Work required. In this exercise, every entry is to be copied exactly.

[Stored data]
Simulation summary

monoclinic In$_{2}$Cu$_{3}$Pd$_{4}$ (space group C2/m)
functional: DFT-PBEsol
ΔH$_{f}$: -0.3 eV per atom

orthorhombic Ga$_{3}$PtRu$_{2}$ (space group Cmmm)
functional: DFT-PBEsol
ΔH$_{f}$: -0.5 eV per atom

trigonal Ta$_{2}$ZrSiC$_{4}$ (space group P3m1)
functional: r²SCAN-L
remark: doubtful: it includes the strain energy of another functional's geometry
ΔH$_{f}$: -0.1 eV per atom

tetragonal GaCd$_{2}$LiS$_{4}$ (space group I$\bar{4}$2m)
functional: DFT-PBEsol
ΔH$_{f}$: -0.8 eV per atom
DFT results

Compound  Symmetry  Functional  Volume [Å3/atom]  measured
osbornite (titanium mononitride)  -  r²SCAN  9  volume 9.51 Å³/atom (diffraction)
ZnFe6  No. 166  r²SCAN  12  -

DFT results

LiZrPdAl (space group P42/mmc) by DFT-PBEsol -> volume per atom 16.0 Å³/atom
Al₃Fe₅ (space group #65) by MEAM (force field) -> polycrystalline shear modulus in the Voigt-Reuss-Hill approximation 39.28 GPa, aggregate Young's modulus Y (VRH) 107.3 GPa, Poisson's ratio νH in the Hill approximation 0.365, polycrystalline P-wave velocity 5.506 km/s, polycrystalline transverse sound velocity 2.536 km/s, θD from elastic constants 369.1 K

Answer section.
Simulation summary

monoclinic In$_{2}$Cu$_{3}$Pd$_{4}$ (space group C2/m)
functional: DFT-PBEsol
ΔH$_{f}$: -0.3 eV per atom

orthorhombic Ga$_{3}$PtRu$_{2}$ (space group Cmmm)
functional: DFT-PBEsol
ΔH$_{f}$: -0.5 eV per atom

trigonal Ta$_{2}$ZrSiC$_{4}$ (space group P3m1)
functional: r²SCAN-L
remark: doubtful: it includes the strain energy of another functional's geometry
ΔH$_{f}$: -0.1 eV per atom

tetragonal GaCd$_{2}$LiS$_{4}$ (space group I$\bar{4}$2m)
functional: DFT-PBEsol
ΔH$_{f}$: -0.8 eV per atom
DFT results

Compound  Symmetry  Functional  Volume [Å3/atom]  measured
osbornite (titanium mononitride)  -  r²SCAN  9  volume 9.51 Å³/atom (diffraction)
ZnFe6  No. 166  r²SCAN  12  -

DFT results

LiZrPdAl (space group P42/mmc) by DFT-PBEsol -> volume per atom 16.0 Å³/atom
Al₃Fe₅ (space group #65) by MEAM (force field) -> polycrystalline shear modulus in the Voigt-Reuss-Hill approximation 39.28 GPa, aggregate Young's modulus Y (VRH) 107.3 GPa, Poisson's ratio νH in the Hill approximation 0.365, polycrystalline P-wave velocity 5.506 km/s, polycrystalline transverse sound velocity 2.536 km/s, θD from elastic constants 369.1 K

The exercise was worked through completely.